#### REQUIRED ACTION:
Reproduce the records exactly through the line with "gap 1.96 eV \\".

(Records excerpted from a collection)
crystal & symmetry & case & lab value & method & remark & result \\
\hline
monoclinic CoNiGeSi & P2$_{1}$/m & under biaxial strain of -4.5% in the (001) plane & - & DFT (PBEsol) & doubtful: the average over energy may be far from the value at the Fermi level itself, and can even change the other way & density of states within about 0.2 eV of the Fermi level 0.385 states/eV per atom \\
orthorhombic Ge$_{2}$BiSb$_{3}$Te$_{8}$ & C222 & - & - & MACE-MPA-0 (machine-learned potential) & without LO-TO splitting & highest zone-center phonon frequency 141 cm⁻¹ \\
trigonal InAl$_{3}$N$_{4}$ & P3m1 & P = 2 GPa & - & DFT (PBEsol) & - & volume 11.5 Å³ per atom \\
orthorhombic ferric antimonate (FeSbO$_{4}$) & F222 & under biaxial strain of +1.6% in the (100) plane & - & r2SCAN meta-GGA & - & largest spin moment on one atom 3.845 μB; energy relative to the unstrained cell 6.516 meV/atom; mean in-plane stress, positive in tension 5.141 GPa \\
ZrSSe & - & 2D form & - & HSE06 hybrid DFT & doubtful & electron affinity 4.87 eV \\
trigonal TiSiC$_{2}$ & P3m1 & under uniaxial strain of -2.4% in the [11-20] direction & - & PBE0 & - & calculated band gap 1.96 eV \\
tetragonal indium metal (In) & I4/mmm & - & volume = 25.49 Å³/atom (diffraction) & r2SCAN meta-GGA & - & volume 26.3 Å³ per atom \\
trigonal NbMo$_{2}$ & P-3m1 & applied [1-100]–[0001] shear of +1.5% & - & DFT (PBE) & - & density of states within about 0.2 eV of the Fermi level 0.558 states/eV per atom; energy relative to the unstrained cell 1.282 meV/atom; shear stress 1.668 GPa \\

First-principles data

With r2SCAN+rVV10, we obtain for InSe glass (atomic ratio In:Se = 13:87) (remark: a learned potential made the glass; its conductivities tend to be high) a 300 K min. thermal conductivity (Cahill-Pohl) of 0.26 W m-1 K-1, a high-temperature limit of the Cahill-Pohl minimum thermal conductivity of 0.26 W m-1 K-1, a compressional wave velocity of 2.18 km/s and a transverse sound velocity of 1.16 km/s.
Calculations on amorphous C46Si24H19N11 at 2.777 g/cm³ with r2SCAN+rVV10 (remark: a learned potential made the glass; this method failed its lab check; its conductivities tend to be low) yield a vibrational thermal conductivity at 600 K in the Allen–Feldman model of 1.55 W m-1 K-1.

WMo2Se6 in Cm
functional: PET-OMat-S+D3(BJ) (machine-learned potential)
remark: without LO-TO splitting
highest optical phonon frequency at Γ: 337 cm^-1

AgCuAl3 in P3m1
functional: PBEsol
remark: without LO-TO splitting
highest optical phonon frequency at Γ: 336 cm^-1

Pd2AgSn2 in P3m1
functional: PET-OMat-S (machine-learned potential)
remark: without LO-TO splitting
highest optical phonon frequency at Γ: 188 cm^-1

YScInN3 in Imm2
functional: r2SCAN+D3(BJ)-ATM
remark: without LO-TO splitting
highest optical phonon frequency at Γ: 549 cm^-1

InGaSb2 in Cm
functional: PET-OMat-S (machine-learned potential)
remark: without LO-TO splitting
highest optical phonon frequency at Γ: 128 cm^-1

BiRuO3 in R3c
functional: PBE
remark: without LO-TO splitting
highest optical phonon frequency at Γ: 520 cm^-1

BiSb3SeTe5 in Cm
functional: PBE
remark: without LO-TO splitting
highest optical phonon frequency at Γ: 166 cm^-1

CoCuAl2 in P4/mmm
functional: PET-OMat-S (machine-learned potential)
remark: without LO-TO splitting
highest optical phonon frequency at Γ: 354 cm^-1

magnesium tin nitride in P3m1
functional: PBEsol
remark: without LO-TO splitting
highest optical phonon frequency at Γ: 658 cm^-1

KSn2AsBr2 in P-6m2
functional: PET-OMAD-S (machine-learned potential)
remark: without LO-TO splitting
highest optical phonon frequency at Γ: 163 cm^-1

Sn2GeSe6 in C2/m
functional: MACE-MPA-0+D3(BJ) (machine-learned potential)
remark: without LO-TO splitting
highest optical phonon frequency at Γ: 213 cm^-1

ScInGa2O6 in P-3m1
functional: SevenNet-l3i5 (machine-learned potential)
remark: without LO-TO splitting
highest optical phonon frequency at Γ: 630 cm^-1

TaNb4Ru5 in C2/m
functional: SevenNet-0 (machine-learned potential)
remark: without LO-TO splitting
highest optical phonon frequency at Γ: 152 cm^-1

RhCoAl2 in P4/mmm
functional: PET-OMat-S (machine-learned potential)
remark: without LO-TO splitting
highest optical phonon frequency at Γ: 403 cm^-1

Ga5P2As3 in Imm2
functional: PET-OMAD-S+D3(BJ) (machine-learned potential)
remark: without LO-TO splitting
highest optical phonon frequency at Γ: 373 cm^-1

beta-Sn3N4 in P63/m
functional: MACE-MPA-0 (machine-learned potential)
remark: without LO-TO splitting
highest optical phonon frequency at Γ: 704 cm^-1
Computed values

* CrTa4NbGe6 in P2/m: PBEsol+SOC DOS near E_F (about ±0.4 eV) 0.655 states/eV per atom, maximum local spin moment 2.825 μ_B, magnitude of the largest atomic orbital magnetic moment 0.004 μ_B
* Mo5Ge3 in I4/mcm, pressurized to 4 GPa: MS-B86bl DOS near E_F (about ±0.4 eV) 0.646 states/eV per atom
* Sn3Sb2Se6 in P-31m, [11-20]–[0001] shear strain: +1.5%: GGA-PBEsol DOS near E_F (about ±0.4 eV) 0.185 states/eV per atom, E_strain 0.549 meV/atom, σ_shear 0.432 GPa
* aluminum arsenide (AlAs) in I4/mmm: GGA-PBEsol DOS near E_F (about ±0.4 eV) 0.348 states/eV per atom
* VPt3S3Se5 in P3m1: DFT-LDA DOS near E_F (about ±0.4 eV) 0.394 states/eV per atom, spin polarization near the Fermi level 47.61 %, maximum local spin moment 1.272 μ_B
* Cr4VN3 in P63/mmc: r²SCAN (remark: doubtful) DOS near E_F (about ±0.4 eV) 0.526 states/eV per atom, spin polarization near the Fermi level 11.88 %, maximum local spin moment 2.843 μ_B
* MnRe7B8 in Cm, keeping the MnFe7B8 lattice: GGA-PBEsol DOS near E_F (about ±0.4 eV) 0.427 states/eV per atom
* Pb3ZrTiRuO9 in Amm2, biaxial ε_∥ = +1.2%, (100) plane: r²SCAN DOS near E_F (about ±0.4 eV) 0.120 states/eV per atom, spin polarization near the Fermi level -90.74 %, maximum local spin moment 1.216 μ_B, E_strain 2.669 meV/atom, half-trace of the in-plane stress tensor (compression negative) 2.598 GPa
* Ge3NbO8 in Cmmm: r²SCAN DOS near E_F (about ±0.4 eV) 0.149 states/eV per atom
* NbAuGa in P-6m2, keeping the ZrAuGa lattice: GGA-PBEsol DOS near E_F (about ±0.4 eV) 0.760 states/eV per atom, G_Hill 48.90 GPa, VRH Young's modulus 127.5 GPa, C11 216.5 GPa, C12 123.2 GPa, C13 70.90 GPa
* HfPtVS6 in P312: DFT-LDA DOS near E_F (about ±0.4 eV) 0.414 states/eV per atom, spin polarization near the Fermi level 77.82 %, maximum local spin moment 0.998 μ_B
* Zr5Ti3Co2Ag6 in I4mm, pressurized to 5 GPa: r²SCAN DOS near E_F (about ±0.4 eV) 0.880 states/eV per atom, spin polarization near the Fermi level 17.98 %, maximum local spin moment 1.346 μ_B
* W2IrRh3Al2 in Fmm2: GGA-PBEsol DOS near E_F (about ±0.4 eV) 0.347 states/eV per atom
* Hf2ZrNbS8 in P3m1, pressurized to 8 GPa: vdW-DF-cx DOS near E_F (about ±0.4 eV) 0.244 states/eV per atom
* Ir3PtPd3Al in C2/c, keeping the Ni3PtPd3Al lattice: BEEF-vdW DOS near E_F (about ±0.4 eV) 0.873 states/eV per atom
* GaB5P6 in P3m1, -3% biaxial strain in the (10-10) plane: r²SCAN DOS near E_F (about ±0.4 eV) 0.066 states/eV per atom, E_strain 29.72 meV/atom, half-trace of the in-plane stress tensor (compression negative) -13.07 GPa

#### RESPONSE BELOW:
crystal & symmetry & case & lab value & method & remark & result \\
\hline
monoclinic CoNiGeSi & P2$_{1}$/m & under biaxial strain of -4.5% in the (001) plane & - & DFT (PBEsol) & doubtful: the average over energy may be far from the value at the Fermi level itself, and can even change the other way & density of states within about 0.2 eV of the Fermi level 0.385 states/eV per atom \\
orthorhombic Ge$_{2}$BiSb$_{3}$Te$_{8}$ & C222 & - & - & MACE-MPA-0 (machine-learned potential) & without LO-TO splitting & highest zone-center phonon frequency 141 cm⁻¹ \\
trigonal InAl$_{3}$N$_{4}$ & P3m1 & P = 2 GPa & - & DFT (PBEsol) & - & volume 11.5 Å³ per atom \\
orthorhombic ferric antimonate (FeSbO$_{4}$) & F222 & under biaxial strain of +1.6% in the (100) plane & - & r2SCAN meta-GGA & - & largest spin moment on one atom 3.845 μB; energy relative to the unstrained cell 6.516 meV/atom; mean in-plane stress, positive in tension 5.141 GPa \\
ZrSSe & - & 2D form & - & HSE06 hybrid DFT & doubtful & electron affinity 4.87 eV \\
trigonal TiSiC$_{2}$ & P3m1 & under uniaxial strain of -2.4% in the [11-20] direction & - & PBE0 & - & calculated band gap 1.96 eV \\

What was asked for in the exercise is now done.